Image Filename Optimizer

Optimize image filenames for SEO. Remove camera prefixes, timestamps, and special characters. Add keywords and convert to WebP. Free bulk tool.

Why Image Filenames Matter for SEO

Image filenames are one of the most overlooked on-page SEO factors. Google's image search algorithm explicitly states that descriptive, keyword-rich filenames improve image indexing and search relevance. Uploading "IMG_4821.jpg" tells Google nothing; uploading "expired-domain-checker-tool.jpg" clearly communicates the image's subject. For competitive image search niches, filename optimization can be the deciding factor between ranking and not ranking in Google Images — which drives real traffic for product, tutorial, and informational content.

SEO Filename Conventions

Google's image SEO guidelines recommend: use lowercase letters only (filename.jpg, not Filename.JPG), separate words with hyphens not underscores (word-word.jpg, not word_word.jpg), describe the image content specifically (blue-running-shoes-nike.jpg, not shoes.jpg), include your primary keyword naturally, keep filenames under 50 characters where possible, and avoid generic prefixes like IMG_, DSC, PHOTO, or SCREENSHOT that provide zero context to search engines.

How to Use the Image Filename Optimizer

Paste your original filenames — one per line — into the input. The tool detects and removes camera prefixes (IMG_, DSCF, DSC, etc.), timestamps and date strings (2025-01-15, 20250115, etc.), version suffixes (final, v3, copy, backup), and special characters. It converts underscores and spaces to hyphens and converts everything to lowercase. Optionally enter a target keyword to prepend to all filenames, and toggle WebP extension conversion for modern format adoption. Results show the before/after comparison with a list of issues fixed per file.
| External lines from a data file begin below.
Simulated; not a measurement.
{"formula": "GaBF4", "space_group": "Pnma", "property": "electric field gradients and quadrupole couplings", "method": {"name": "r²SCAN", "program": "dft", "known_error": "In our tests on 74 crystals, 83 quadrupole couplings of various elements lay typically 10% from the measured ones, and within 25% four times in five, though small ones can be far off."}, "notes": ["The gradients are for atoms at rest. Vzz is the tensor's principal value of largest size. A coupling is the size of eQVzz/h, for the isotope's tabulated quadrupole moment Q (Stone, IAEA, INDC(NDS)-0833, 2021). A site's number counts its element's sites in the structure's order.", "The remaining notes are on the crystal's structure and ground state.", "The gap of a halide in r²SCAN is typically 25 to 35% too narrow, by our tests."], "values": {"sites": {"Ga": {"Vzz_1e21_V_per_m2": -1.19, "asymmetry": 0.09, "Vzz_axis": "at 48° to its shortest bond (to F)", "isotope": "69Ga", "quadrupole_coupling_size_MHz": 4.93, "highest_NQR_line_MHz": 2.47}, "B": {"Vzz_1e21_V_per_m2": -0.21, "asymmetry": 0.14, "isotope": "11B", "quadrupole_coupling_size_MHz": 0.201, "highest_NQR_line_MHz": 0.101}, "F1": {"Vzz_1e21_V_per_m2": 14.3, "asymmetry": 0.07}, "F2": {"Vzz_1e21_V_per_m2": 14.8, "asymmetry": 0.02}, "F3": {"Vzz_1e21_V_per_m2": 13.7, "asymmetry": 0.13}}}, "structure": {"cell": {"a": 8.698, "b": 5.434, "c": 7.098}, "sites": [["Ga", "4c", 0.1929, 0.25, 0.1842], ["B", "4c", 0.076, 0.25, 0.6778], ["F", "4c", 0.1923, 0.25, 0.5396], ["F", "4c", 0.4312, 0.25, 0.9039], ["F", "8d", 0.0943, 0.0388, 0.791]], "relaxed_in": "r²SCAN", "starting_structure": "a calculated one from the Alexandria database"}, "ground_state": {"method": "r²SCAN", "program": "dft", "energy_above_hull_meV_per_atom": 11, "magnetic_order": "none"}, "notes_on_the_results": {"notes": ["Among the atoms of Ga, Vzz lies along 2 different directions.", "By Löwdin's projections, Ga's p orbital along the axis of Vzz holds 0.18 electrons, and the two across it 0.14 each on average. These counts move charge from anions to cations, so they compare only between sites with like neighbours, and to about 0.03 electron. In our tests an imbalance of under 0.2 electron followed the gradient poorly."]}, "run_times": {"this_property": ["r²SCAN single point with electric field gradients (24 atoms, 120 k-points): 6 s on 16 vCPUs (AMD EPYC).", "r²SCAN single point (24 atoms, 120 k-points): 10 s on 16 vCPUs (AMD EPYC).", "Together these used 4.3 vCPU-minutes."]}}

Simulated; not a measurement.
{"formula": "NaSc4F12", "space_group": "I4/mmm", "property": "magnetic ground state among collinear orders", "method": {"name": "r²SCAN", "program": "dft", "known_error": "On oxides and halides that come out as metals without a U in our tests, it told rightly whether a magnet has a net moment or is an antiferromagnet in 25 of 44, and gave moments to 32 of 38 that have no magnetic order. Its competing phases and elements may have used any of our builds. Put on one zero, their energies agreed within 0.13 meV per atom in nine of ten, but about one magnetic run in fifty ended in another state."}, "notes": ["The moments are spins alone, and a site's is that within a sphere whose radius is about 0.4 of its atom's shortest bond.", "The polarisation is averaged over about 0.1 eV.", "Without a U, r²SCAN can turn an insulating oxide or halide with moments into a metal.", "r²SCAN can give a metal moments that are too large, or that the real one lacks, and can choose the wrong order."], "caution": "Some of these results are doubtful; see the notes after them.", "values": {"magnetic_order": "ferromagnetic", "kind_of_order_is_decided_in_this_method": false, "net_moment_μB_per_formula_unit": 1.0, "magnetisation_T": 0.046, "site_moments_μB": {"Sc": 0.16}, "spin_polarisation_at_fermi_level_percent": 99, "whole_band_gap_of_the_insulating_spin_eV": 7.8, "list_of_orders": [{"order": "parallel spins", "energy_meV_per_magnetic_atom": 0}, {"order": "spins opposed in all of the Sc–Sc pairs at 3.94 Å", "energy_meV_per_magnetic_atom": 0.4}, {"order": "no moments", "energy_meV_per_magnetic_atom": 17.1}]}, "structure": {"cell": {"a": 8.039, "c": 7.874}, "sites": [["Na", "2a", 0, 0, 0], ["Sc", "8f", 0.25, 0.25, 0.25], ["F", "8h", 0.2931, 0.2931, 0], ["F", "16n", 0, 0.2435, 0.1944]], "relaxed_in": "r²SCAN", "starting_structure": "a calculated one from the Alexandria database"}, "ground_state": {"method": "r²SCAN", "program": "dft", "energy_above_hull_meV_per_atom": 39}, "notes_on_the_results": {"notes": ["By their coarse meshes of k-points, the list's energies can be several meV off.", "The magnetic order is undecided, since the lowest states are too close to rank with confidence. One of them has opposed spins and no net moment, and the values are for another. The pairs that F bridges at over 140° are Sc–F–Sc at 3.94 Å (152°) and 4.02 Å (155°).", "No state is clearly lower than this one, of those found from nine collinear starts. The list's distances and energies, per Sc, are from rougher runs with fewer k-points, on the structure relaxed from parallel spins. With the full k-points, and relaxed only where that promised a gain, the best other state lies 0.1 meV per Sc lower. That is so slight that parallel spins are shown by convention.", "The ground state's Fermi level lies about 0.4 eV above a gap of about 7.2 eV, with 1 electron between them for every 17 atoms. It is a half-metal, with its gap in the minority spin."]}}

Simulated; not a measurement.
{"formula": "La3CuSnS7", "space_group": "P6_3", "property": "spin–orbit splittings at the band edges", "method": {"name": "r²SCAN with spin–orbit coupling", "program": "dft", "known_error": "In our tests on 11 semiconductors with no atom heavier than tellurium, r²SCAN's split-off energies were typically 5% under the measured ones (in Carrier and Wei, arXiv:cond-mat/0403409), while its gaps are usually too narrow, and its spin splittings have had only one test against measurement (Sakano et al., arXiv:1205.3005)."}, "notes": ["The bands, and so the gap, were made self-consistent with spin–orbit coupling, with no atom moved.", "Coordinates of k are in the reciprocal axes of the conventional cell.", "The remaining notes are on the crystal's structure and ground state.", "r²SCAN puts Cu's and Ag's filled d levels too high, so such a compound's gap is typically 0.6 to 1.1 eV too narrow, and can close."], "structure": {"cell": {"a": 10.334, "c": 6.137}, "sites": [["La", "6c", 0.1352, 0.3569, 0], ["Cu", "2a", 0, 0, 0.0492], ["Sn", "2b", "1/3", "2/3", 0.4246], ["S", "2b", "1/3", "2/3", 0.8091], ["S", "6c", 0.0917, 0.5743, 0.2602], ["S", "6c", 0.0962, 0.2489, 0.5345]], "relaxed_in": "r²SCAN", "starting_structure": "a calculated one from the Materials Project"}, "values": {"r²SCAN_gap_without_the_coupling_eV": 2.11, "r²SCAN_gap_with_the_coupling_eV": 2.09, "valence_top_at": "near k = (0, 0, 0.25)", "conduction_bottom_at": "near k = (0, 0, 0.33)", "valence_spin_splitting_meV": 23, "conduction_spin_splitting_meV": 5}, "ground_state": {"method": "r²SCAN", "program": "dft", "energy_above_hull_meV_per_atom": 0, "magnetic_order": "none"}, "notes_on_the_results": {"notes": ["Without the coupling, neither edge is a threefold level that lies clear of the other bands, so no split-off energy is given.", "Spins at the valence edge: the band's two branches lie 23 meV apart, with their spins along [0 0 1]. The edge is a valley away from the k-points at which time reversal makes them meet, so it has no linear coefficient.", "Spins at the conduction edge: the band's two branches lie 4.9 meV apart. The edge lies 0.171 Å⁻¹ from A, where time reversal makes them meet, and 200 meV lower than the band there. That is more than the splitting, so the edge has been moved by something else, and no linear coefficient describes it."]}, "run_times": {"this_property": ["r²SCAN+SOC single point with band energies (24 atoms, 36 k-points, with a search for the band edges over many further k-points): 2.1 min on 16 vCPUs (AMD EPYC)."]}}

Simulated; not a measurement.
{"formula": "Ba2YAg5S6", "space_group": "C2/m", "property": "elastic stiffness", "method": {"name": "r²SCAN, from the stresses under strains of about 1% with the atoms relaxed, at 0 K", "program": "dft", "known_error": "In our tests of r²SCAN on semiconductors and insulators without moments, the bulk modulus was typically 6% from the measured one (167 crystals), and the shear modulus 4%, mostly too high (57)."}, "notes": ["The constants are the independent ones, in Voigt's notation, with x along a and y in the plane of a and b.", "The first three moduli are a polycrystal's, as Hill's means of Reuss's and Voigt's bounds, and they give the sound speeds and the Debye temperature. The hydrostatic bulk modulus is a single crystal's, in the limit of zero pressure. The minimum conductivity is Cahill's estimate of what vibrations alone would carry in the same solid fully disordered, at high temperature, and isn't the crystal's.", "An elastically stable crystal can still have unstable vibrations.", "The remaining notes are on the crystal's structure and ground state.", "r²SCAN puts Cu's and Ag's filled d levels too high, so such a compound's gap is typically 0.6 to 1.1 eV too narrow, and can close."], "values": {"bulk_modulus_GPa": 58.0, "shear_modulus_GPa": 23.4, "young_modulus_GPa": 61.9, "poisson_ratio": 0.32, "elastically_stable": true, "elastic_constants_GPa": {"C11": 81.6, "C12": 40.7, "C13": 43.4, "C22": 97.3, "C23": 39.3, "C33": 107, "C44": 15.8, "C55": 23.4, "C66": 29.2, "C15": 7.8, "C25": -1.1, "C35": 13.2, "C46": 1.9}, "density_g_per_cm3": 5.58, "hydrostatic_bulk_modulus_GPa": 56.8, "bulk_modulus_bounds_GPa": [56.8, 59.2], "shear_modulus_bounds_GPa": [22.3, 24.5], "universal_anisotropy_index": 0.55, "bulk_over_shear_modulus": 2.48, "young_moduli_along_x_y_z_GPa": [55.8, 71.1, 75.6], "linear_compressibilities_along_x_y_z_per_TPa": [7.56, 5.02, 5.05], "longitudinal_sound_speed_km_per_s": 4.0, "transverse_sound_speed_km_per_s": 2.05, "mean_sound_speed_km_per_s": 2.29, "debye_temperature_K": 239, "minimum_lattice_thermal_conductivity_W_per_m_K": 0.55}, "structure": {"cell": {"a": 13.948, "b": 4.183, "c": 11.218, "beta": 95.14}, "sites": [["Ag", "2a", 0, 0, 0], ["Ag", "4i", 0.0185, 0, 0.2522], ["Ag", "4i", 0.3557, 0, 0.0419], ["Ba", "4i", 0.2537, 0, 0.7036], ["Y", "2d", 0, 0.5, 0.5], ["S", "4i", 0.1253, 0, 0.4527], ["S", "4i", 0.1586, 0, 0.1007], ["S", "4i", 0.4126, 0, 0.2673]], "relaxed_in": "r²SCAN", "starting_structure": "a calculated one from the Materials Project"}, "ground_state": {"method": "r²SCAN", "program": "dft", "energy_above_hull_meV_per_atom": 0, "magnetic_order": "none"}, "run_times": {"this_property": ["r²SCAN relaxation in a fixed cell for the elastic constants, 9 runs (14 atoms, 60 k-points): from 6 s (2 steps) to 18 s (4 steps) on 16 vCPUs (AMD EPYC), summing to 2.0 min."]}}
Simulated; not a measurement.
{"formula": "Pd8Bi4S", "space_group": "Pmm2", "property": "plasma frequency and Fermi velocity", "method": {"name": "r²SCAN", "program": "The DFT code and BoltzTraP2 26.3.1", "known_error": "In our tests on 28 metals, its plasma frequencies missed the measured ones by 13% in the median and were mostly too high, most of all in the magnets Fe and FeSn, at 1.7 and 2.6 times the measured."}, "notes": ["BoltzTraP2 interpolated the bands from 1001 irreducible k-points. The sums over the Fermi surface are at 300 K, without spin–orbit coupling. The plasma frequency is Drude's, unscreened. All electrons are taken to have one mean free path λ, which isn't calculated. Correlations that make electrons heavier are left out."], "structure": {"cell": {"a": 3.729, "b": 4.408, "c": 15.038}, "sites": [["Pd", "1a", 0, 0, 0], ["Pd", "1a", 0, 0, 0.3058], ["Pd", "1b", 0, 0.5, 0.1215], ["Pd", "1b", 0, 0.5, 0.7785], ["Pd", "1c", 0.5, 0, 0.4555], ["Pd", "1c", 0.5, 0, 0.7424], ["Pd", "1d", 0.5, 0.5, 0.275], ["Pd", "1d", 0.5, 0.5, 0.613], ["Bi", "1a", 0, 0, 0.6049], ["Bi", "1b", 0, 0.5, 0.4184], ["Bi", "1c", 0.5, 0, 0.1605], ["Bi", "1d", 0.5, 0.5, 0.9691], ["S", "1a", 0, 0, 0.8407]], "relaxed_in": "r²SCAN", "starting_structure": "a calculated one from the Alexandria database"}, "values": {"plasma_frequency_eV": 3.45, "rms_fermi_velocity_1e5_m_per_s": 4.11, "resistivity_times_mean_free_path_1e-16_ohm_m2": 18.5, "lowest_plasma_frequency_eV": 1.77, "highest_plasma_frequency_eV": 4.36, "resistivity_times_mean_free_path_along_best_axis_1e-16_ohm_m2": 11.9, "resistivity_times_mean_free_path_along_worst_axis_1e-16_ohm_m2": 55.5}, "ground_state": {"method": "r²SCAN", "program": "dft", "energy_above_hull_meV_per_atom": 105, "magnetic_order": "none"}, "notes_on_the_results": {"notes": ["The plasma frequency is 4.36 eV along b, 3.69 along a and 1.77 along c, with a root mean square of 3.45. On their own k-mesh, these sums have 0.51 states per eV and atom at the Fermi level.", "The resistivity times λ is 11.9 × 10⁻¹⁶ Ω m² along b, 16.6 along a and 55.5 along c, with a harmonic mean of 18.5."]}, "run_times": {"this_property": ["r²SCAN single point with band energies, 8 runs (13 atoms, 196 k-points): from 25 s (bands at 70 k-points) to 1.9 min (bands at 320 k-points) on 16 vCPUs, summing to 8.3 min.", "BoltzTraP2, band interpolation and Boltzmann transport, 4 runs (13 atoms): from 3 s (8 bands, 70 irreducible k-points) to 7 s (10 bands, 1,001 irreducible k-points) on 4 vCPUs (Intel Xeon), summing to 18 s.", "Together these used 2.2 vCPU-hours."]}}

Bulk Filename Optimization for E-Commerce

E-commerce sites with thousands of product images benefit enormously from systematic filename optimization. A product image named by its variant SKU (BL-AIR90-RED-10.jpg) is more useful than IMG_4821.jpg — but even better is combining product identity with descriptive terms (nike-air-max-90-red-size-10.jpg). For large catalogues, use the batch input feature to process dozens of filenames at once, then use the "Copy All" function to export the optimized list for bulk file renaming operations.

Renaming Files After Upload

It's important to rename image files BEFORE uploading to your CMS or server. Renaming after upload breaks existing image URLs, causing 404 errors for any page linking to the old image URL, and loses any search equity the old URL had accumulated. If you must rename existing images, implement 301 redirects from old image URLs to new ones, update all src attributes in your content, and resubmit your sitemap to Google Search Console to prompt re-crawling of updated image references.